Former Duluth Mayor Don Ness's Facebook post on our city's retiree health care obligation – "What happens to a problem once it’s solved? Twenty years ago, the City of Duluth was featured by the New York Times as a city on the brink of bankruptcy due to the $280 million (and growing rapidly) unfunded liability for retiree health care benefits. The State Auditor made a public presentation stating that the burdens on property taxpayers would crush Duluth’s real estate values and economic development efforts. It was an unthinkable burden that threatened to devastate our city.

Conventional wisdom at the time was that bankruptcy was the only way out – resulting in retirees losing the benefit they had been promised.

What happened?

I’m proud to say, that problem has been solved. City retirees have the security knowing that the benefit will remain for the rest of their lives. Taxpayers will see a massive DECREASE in the costs of providing this benefit from this day forward.

A previous actuarial study projected that those costs would be over $25 million this year and rising to $40 million by 2040. Instead, those costs will be $3.5 million.

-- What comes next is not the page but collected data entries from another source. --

According to LAK on r2SCAN geometries, an In atom (bonded to 6 O; 2.70 Å from the defect) at interstitial H (charge -1; as a hydroxyl; nearest metals Ga at 2.7 Å, In at 2.7 Å, In at 2.8 Å, In at 2.9 Å and In at 3.1 Å) in In-Ga-Zn oxide (amorphous, 2:2:1 metal atomic ratio) (remark: such values missed their lab check, which had only other elements; a learned potential made the glass; metals trap two of the electrons, and in HSE06 such forms are almost never as stable as charge +1) has a quadrupole coupling C_Q of ¹¹⁵In of 290 MHz.

At the optB88-vdW//rev-vdW-DF2 level, the reaction CH2N* → HCN* + H* on Mo/Si-terminated tetragonal MoSi2(110) (remark: the same calculation in rev-vdW-DF2 missed its lab check) shows an activation barrier from the adsorbed reactant of 1.09 eV.

According to r²SCAN, a Zn atom (bonded to 4 O at 1.89 to 2.10 Å) in amorphous InGaZnO4 of low density (5.24 g/cm³) (defect-free, quenched sample 1) (remark: such values missed their lab check; a learned potential made the glass) has a quadrupole coupling C_Q of ⁶⁷Zn of -25.7 MHz and a field-gradient asymmetry η of 0.62.

According to r2SCAN on HSE06 geometries, the vanadium interstitial in c-silicon (charge +1, spin 2, about D2d symmetry, nucleus: Si with 4 Si at 2.35 to 2.36 Å, 4.52 Å from the atom with the most spin, mean of 8 alike) (remark: the ground state is unsure; the isotropic part lacks core polarization) has an isotropic ²⁹Si hyperfine coupling a of -4.11 MHz and an axial ²⁹Si hyperfine coupling b (A∥ = a + 2b) of -0.12 MHz.

According to B2GP-PLYP-D3(BJ)//ωB97X-D3(BJ), the gas-phase dissociation n-C3F7 → C3F6 + F (parent molecule: heptafluoropropyl radical) (remark: not checked against measurements) has a bond dissociation energy at 0 K of 2.48 eV.

At the rev-vdW-DF2 level, an ordered monolayer of the phosphonic acid C10H6F17O3P (R-PO(OH)2 → RPO3H* + ½ H2, R = 1H,1H,2H,2H-perfluorodecyl) on bare Au(111) substrate (2.75 molecules per nm², 1 per cell) (remark: without the herringbone reconstruction) shows a number of gauche bonds in the tails of 0 per cell, a mean number of bonds to the surface of 2 per molecule and a mean bond length from the molecule's O to the surface's Au of 2.30 Å.

At the transition-state theory on optB88-vdW//r2SCAN+rVV10 level, the reaction HfCp(NMe2)3 → C11H22HfN3* + H* (by C-H scission; HfCp(NMe2)3 = (cyclopentadienyl)tris(dimethylamido)hafnium) at a full inhibitor layer of CF3COOH (bound by CF3COOH → C2O2F3* + ½ H2; 6.1 per nm²), less one molecule per cell, on clean copper (111) surface (1.48 nm² cell, gas at 10 Pa) (remark: not checked against measurements; a product has no bond to the surface, and might desorb; an unconfirmed saddle; assumes that the H is carried off; the adsorbed precursor is ionized, so this holds only at about one per cell; the inhibitors move aside, over an unknown barrier; with estimated vibrations) shows a log10 of the net rate per site in s⁻¹, ignoring competing reactions (150 °C) of 2.5, a log10 of the net rate per site in s⁻¹, ignoring competing reactions (250 °C) of 1.6 and a log10 of the net rate per site in s⁻¹, ignoring competing reactions (350 °C) of 0.9.

At the r2SCAN+rVV10//rev-vdW-DF2 level, solid Zr(C13H14Si)(NMe2)2 (C13H14Si has SMILES c1c[cH-]c([Si]2(c3cc[cH-]c3)CCC2)c1) (molecular crystal, space group P-1, 2 formula units per primitive cell) (remark: the same calculation in rev-vdW-DF2 missed its lab check on differences between like compounds) shows a static sublimation energy (no vibrations) of 130.2 kJ/mol and a sublimation enthalpy at 298 K (estimated as the static energy minus 2RT) of 125.3 kJ/mol.

According to r²SCAN, the tantalum nitride(0001) surface (P-6m2) (WC-type structure, 17.3 Å slab, with a stepped cut in a cell of 2.94 × 5.09 Å) (remark: r2SCAN probably overstates the clean faces' magnetism) has a work function of 5.7 eV. As measured, TaN (phase not stated) has a work function of 4.3 eV (film, approximate, gate metal).

According to r²SCAN, a substitutional O impurity at the F site complexed with a F monovacancy in fluorite calcium fluoride (charge 0, C2v symmetry, local vibrational mode: the 2nd highest of 3) (remark: may lie within the host's longitudinal optical band) has a harmonic wavenumber of 452 cm-1.

At the rev-vdW-DF2 with HSE06 band edges level, the Ti interstitial in As1 In4 P3 (P-43m) (an ordered alloy, with the pure elements as reservoirs) (remark: a lower state may be missing; not checked against measurements) shows a formation energy with Fermi level in mid gap of 1.07 eV and a most stable charge with Fermi level in mid gap of 3 e.

According to r2SCAN+rVV10//rev-vdW-DF2, TaBr₂ surface species on a TaSi₂(10-12) slab with silicon termination (remark: the same calculation in rev-vdW-DF2 missed its lab check) has a formation energy (against Ta(s), HBr(g) and H2(g)) of -3.36 eV.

The difference between the projected costs and the actual cost to taxpayers, just in the next decade will be around $190 million. That’s over $2,000 for every man, woman, and child in Duluth.

Earlier this week, the City Council passed an ordinance that enshrines the final solution into city code. You may have missed the news.

There are so many people to recognize and thank for this historic accomplishment. Dedicated city staff, union leaders, attorneys, and five volunteers (led by Sandy Sandbulte) who wrote a task force report that became our roadmap. Without a doubt, that was THE most important volunteer effort in our city’s history.

I’m not one of dwell on my past service… but this is my proudest accomplishment in public life – a problem that no longer exists. I started this effort as a 20-something city councilor by conducting a study with CSS econ professor Rob Hoffman and his intern. Solving a problem like this requires sacrifice and conflict and the most controversial and unpopular decisions you can imagine – at times resulting in vague but unmistakable threats to my safety and constant animosity that exists to this day.

There are so many stories, so many twists and turns. There wasn’t one decision made that wasn’t painful. There wasn’t a single benefit realized during my time in office – everything was in service of a better future for Duluth.

It’s not a comfortable thing for me to share like this. But it is important. It’s important to me and the dozens of people who put in the hard work. There’s nothing to point to as our accomplishment. Once the problem is solved, it no longer exists in the public mind. Which is wonderful, it is beautiful.

In politics, all of the incentives are to build and create – for obvious reasons. There are lasting reminders of those accomplishments. But what’s most desperately needed in politics are leaders who are focused on solving problems – especially those most impossible problems, especially those which take decades to solve, especially those that the future will benefit by being free from a burden that they never knew once existed."